The user guide says I2C is future. Does anyone know what pins on the EP9302 it connects to? The EP9302 datasheet says it has an EEDAT & EECLK pins (for serial EEPROM I2C I/F) and that would be a natural place to hook into - it’s the only I2C controller I saw in the chip. If not there, must be intended to bitbang GPIOs. I want it for a compass.
Nice disassembly pix Quazar. We could use an FAQ page, IMHO, to collect facts on this baby (like the serial & I2C pinout). The SW is a really nice integrated package based on eclipse.

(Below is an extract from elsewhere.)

Task: estimate the r²SCAN+rVV10 result for Ba2AgO2Br (R-3m).
Answer: energy separation ΔE to the next valence band 0.02 eV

First-principles data

According to r2SCAN, ScGe2 in I41/amd has an electron-phonon interaction constant λ_el-ph of 0.53, a share of the total EPC constant due to the three lowest-frequency phonon branches of 12 %, a superconducting transition temperature of 1.7 K, a T_c^aniso of 1.8 K, a McMillan T_c of 1.9 K and a superconducting transition temperature from the Allen–Dynes formula of 2.0 K. Experiment gives ScGe2 (Cmcm) a superconducting temperature of 1.3 K.
According to r²SCAN with spin–orbit coupling, hole carriers in Al3GaN4 in P-43m has a maximum power factor per unit relaxation time (PF/τ) at room temperature of 43 ×10¹⁰ W/(m K² s), a maximum power factor per unit relaxation time (PF/τ) at 600 K of 92 ×10¹⁰ W/(m K² s) and a maximum power factor per unit relaxation time (PF/τ) at 900 K of 130 ×10¹⁰ W/(m K² s).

I’m poking around, but I don’t have any hard info yet. My guess is that the I²C is either bit-banged through GPIOs, or is wired to the FPGA for a firmware/hardware assist.
Thanks!
We can add to the Notes section at the bottom of the teardown page, or start a new page altogether. Whatever folks prefer. I’ll add whatever I figure out (starting with power distribution details), and I encourage others to do so as well.
(Please don’t hesitate to edit one of the pages I’ve posted if you have something to add - the wiki is communal resource and nobody owns any page).
Agreed. I notice that they don’t claim to support Mac OS X, though Eclipse works fine on Mac, so I’m hoping that it won’t be a huge reach to port the IDE to Mac.
Is the HDL for the Xilinx open source ? Is it available ?
I installed the IDE today just for fun, looks pretty straightforward for development, I noticed there is a distinct difference between control for motors 1 through 12, which are treated as servos, and 13 through 16 which have more capability.
Not that I’ve found, though I haven’t looked all that hard yet.
Yep. It seems like the motors and servos are all run through the FPGA (makes sense to avoid waisting CPU time on PWM generation), but the analog and digital I/Os are straight out of the CPU (gleaned from examining the source to libqwerk).
It is becoming more common for MCUs to include peripheral IP like Timers,
which can be set to provide a PWM signal (variable duty cycle at fixed frequency) directly, without further CPU control. Not sure if this chip is one of those.